REQUIRED WORK - Only a slice of the listing below is wanted. Retype the lines from the one containing "P-31c | r2SCAN | 0.00 |" through the one containing "r2SCAN+U | 0.08 |", exactly, both ends included.

═════ DATA SHOWN

ZnBeVN₃ (Cc) by GW (G0W0 from r²SCAN) -> calculated band gap 2.54 eV
TlCuSe (P4/nmm) by HSE06 -> calculated band gap 0.54 eV [measured: TlCuSe (P4/nmm): band gap 0.56 eV (polycrystal, doped, Arrhenius fit of Hall carrier density)]
NaLaNiWO₆ (P2₁/m) by r²SCAN+U -> calculated band gap 3.65 eV
chalcopyrite Ga₂SbAs by HSE06 -> calculated band gap 0.97 eV [measured: GaAs0.5Sb0.5 (alloy, F-43m): band gap 0.81 eV]
V₃TeI₇ (Cm) by r²SCAN+U+rVV10 -> calculated band gap 0.53 eV
MnNiRuGa (F-43m) by r²SCAN+rVV10 -> calculated band gap 0.00 eV
pyrite-type PtBi2 (Pa-3) by HSE06 -> calculated band gap 0.00 eV [measured: band gap 0 eV (β, a metal, no gap)]
AlHTe (R-3) by HSE06 -> calculated band gap 4.12 eV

TiAs (P-6m2), -3% biaxial strain in the (0001) plane by LDA+SOC -> net moment 0.20 μB/atom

{"formula": "K3Cr(AsO4)2", "sg": "P-3m1", "xc": "r2SCAN+U", "average Bader charge of K [e]": 0.86, "average Bader charge of Cr [e]": 2.00, "average Bader charge of As [e]": 2.82, "average Bader charge of O [e]": -1.28}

Computed values

| Formula | Symmetry | Method | Distance to the next valence band [eV] |
|---|---|---|---|
| AgZnScCl6 | P-31c | r2SCAN | 0.00 |
| Y3ScO6 | Ia-3 | r2SCAN | 0.00 |
| triclinic AuAlBr3Cl | P1 | r2SCAN+rVV10 | 0.77 |
| monoclinic potassium sodium gallium bromide (K3Na2GaBr6) | C2/m | r2SCAN+rVV10 | 1.15 |
| rhombohedral bismuth magnesium cobalt oxide (BiMgCo3O8) | R-3m | r2SCAN+U | 0.08 |
| monoclinic sodium thallium indium sulfide (Na2TlInS4) | P2/m | r2SCAN | 0.00 |
| triclinic yttrium tantalum oxide (YTa3O9) | P1 | r2SCAN | 0.04 |
| monoclinic thallium barium vanadium sulfide (TlBaVS4) | P2_1/m | r2SCAN+rVV10 | 0.04 |
| triclinic C10H11CdNO8 | P-1 | r2SCAN+rVV10 | 0.26 |
| monoclinic lanthanum mercury sulfide (La2HgS4) | C2/m | r2SCAN+rVV10 | 0.07 |
| triclinic C9H6O7Sr | P-1 | r2SCAN+rVV10 | 0.00 |
| orthorhombic Ca2ZnAsP | Cmc2_1 | r2SCAN | 0.07 |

Computed values

optB88-vdW run on Br2Cl2Nb [Cm] (remark: doubtful: it includes the strain energy of another functional's geometry) finished: formation energy = -1.41 eV per atom
DFT-PBE run on LuYAl2O6 [P-3m1] finished: formation energy = -3.30 eV per atom
PBE+U run on HoCr3Mn4O12 [Im-3] finished: formation energy = -2.19 eV per atom
DFT (r2SCAN) run on AuGa8Sb [C222] finished: formation energy = 0.02 eV per atom
SevenNet-l3i5 (machine-learned potential) run on C3GeO8 [C2] finished: formation energy = -1.01 eV per atom
DFT (r2SCAN) run on ordered Hf0.25Ti0.75O2 [C222] finished: formation energy = -3.42 eV per atom
DFT-PBEsol run on Se4Te2Ti3 [P-3m1] (remark: doubtful: it includes the strain energy of another functional's geometry) finished: formation energy = -0.99 eV per atom
MACE-MPA-0 (machine-learned potential) run on NNaO3 [R3m] finished: formation energy = -1.10 eV per atom [measured: NNaO3 (R-3c): formation enthalpy -467.85 kJ/mol, or -0.96979 eV/atom (298 K)]
DFT-PBEsol run on Cd4SeSnTe4 [R3m] finished: formation energy = -0.31 eV per atom
DFT-PBE run on Nb8Ni2SnSi [P422] (remark: doubtful: it includes the strain energy of another functional's geometry) finished: formation energy = -0.13 eV per atom
DFT-PBE run on C4Ge3PbSi6 [R3m] finished: formation energy = 0.18 eV per atom
DFT (r2SCAN) run on orthorhombic CrO4V (remark: not the ground state) finished: formation energy = -2.50 eV per atom
DFT-PBEsol run on B2NP [P3m1] finished: formation energy = -0.32 eV per atom
PET-OMat-S (machine-learned potential) run on CoFe [Imma], started as C2/m finished: formation energy = -0.04 eV per atom
DFT-PBEsol run on Nb2S5 [C2/m] finished: formation energy = -0.64 eV per atom
DFT (r2SCAN) run on Co2MnNi4Pd [P-4m2] (remark: doubtful: it includes the strain energy of another functional's geometry) finished: formation energy = -0.02 eV per atom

DFT results

PBEsol run on WS2, sheet finished: ionisation energy = 5.7 eV
r2SCAN run on Sn4S5Se3 (R3m), -2.25% uniaxial strain along [1-100], other dimensions held finished: electron effective mass m* = 0.35 m_0
r2SCAN run on InAlN2 (Pmc21), +2.4% biaxial strain in the (001) plane finished: computed energy band gap = 1.8 eV; vs measured: Al0.5In0.5N (alloy, wurtzite, P63mc): optical gap 2.56 eV (film, sputtered on sapphire, degenerate n-type 10^20-10^21 cm-3, Burstein-Moss shifted)
PBEsol run on Si3Ge2Sn (Imm2), -1.2% biaxial strain in the (001) plane (remark: doubtful: the gap is so narrow that the bands may be crossed or inverted) finished: computed E_g^dir = 0.056 eV
r2SCAN run on Al2GaPAs2 (P3m1), +1.5% uniaxial strain along [0001], other dimensions held finished: hole eff. mass (directional harmonic avg.) = 0.218 m_0, strain energy = 2.453 meV per atom, uniaxial stress (+ tensile, − compressive) = 2.363 GPa
LDA run on simple cubic selenium (Pm-3m) finished: volume = 21 Å^3/atom; vs measured: Se (P21/c): volume 30.13 Å³/atom (diffraction)
r2SCAN+D4 run on 2H-zinc(II) selenide (remark: doubtful: it includes the strain energy of another functional's geometry) finished: ΔH_f = -0.8 eV/atom; vs measured: ZnSe (F-43m): formation enthalpy -163.18 kJ/mol
PBE run on Al3GaN4 (Pm), -3% uniaxial strain along [100], other dimensions held finished: avg. NN distance r_NN = 1.890 Å, min. Al–1NN distance = 1.874 Å, distance from Al to its farthest first-shell neighbor = 1.900 Å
{"formula": "O vacancy with 2 added H near the a-SiO2/a-InGaZnO4 interface (model 2)", "case": "within non-crystalline SiO2, 0.5 Å from interface no. 2", "xc": "HSE06", "remark": "one site in one model; includes a wider rearrangement of the stack; the passivant doesn't stay bonded at the defect; binding against interstitial H probably comes from the glass's unlike sites, not an attraction; not checked against measurements", "EB (bound if positive) relative to 2 separate interstitial H atoms at 5.0 Å in a-SiO2, for EF = E_midgap(a-InGaZnO4) [eV]": 0.91}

══════════

RESULT OF THE TASK -
| AgZnScCl6 | P-31c | r2SCAN | 0.00 |
| Y3ScO6 | Ia-3 | r2SCAN | 0.00 |
| triclinic AuAlBr3Cl | P1 | r2SCAN+rVV10 | 0.77 |
| monoclinic potassium sodium gallium bromide (K3Na2GaBr6) | C2/m | r2SCAN+rVV10 | 1.15 |
| rhombohedral bismuth magnesium cobalt oxide (BiMgCo3O8) | R-3m | r2SCAN+U | 0.08 |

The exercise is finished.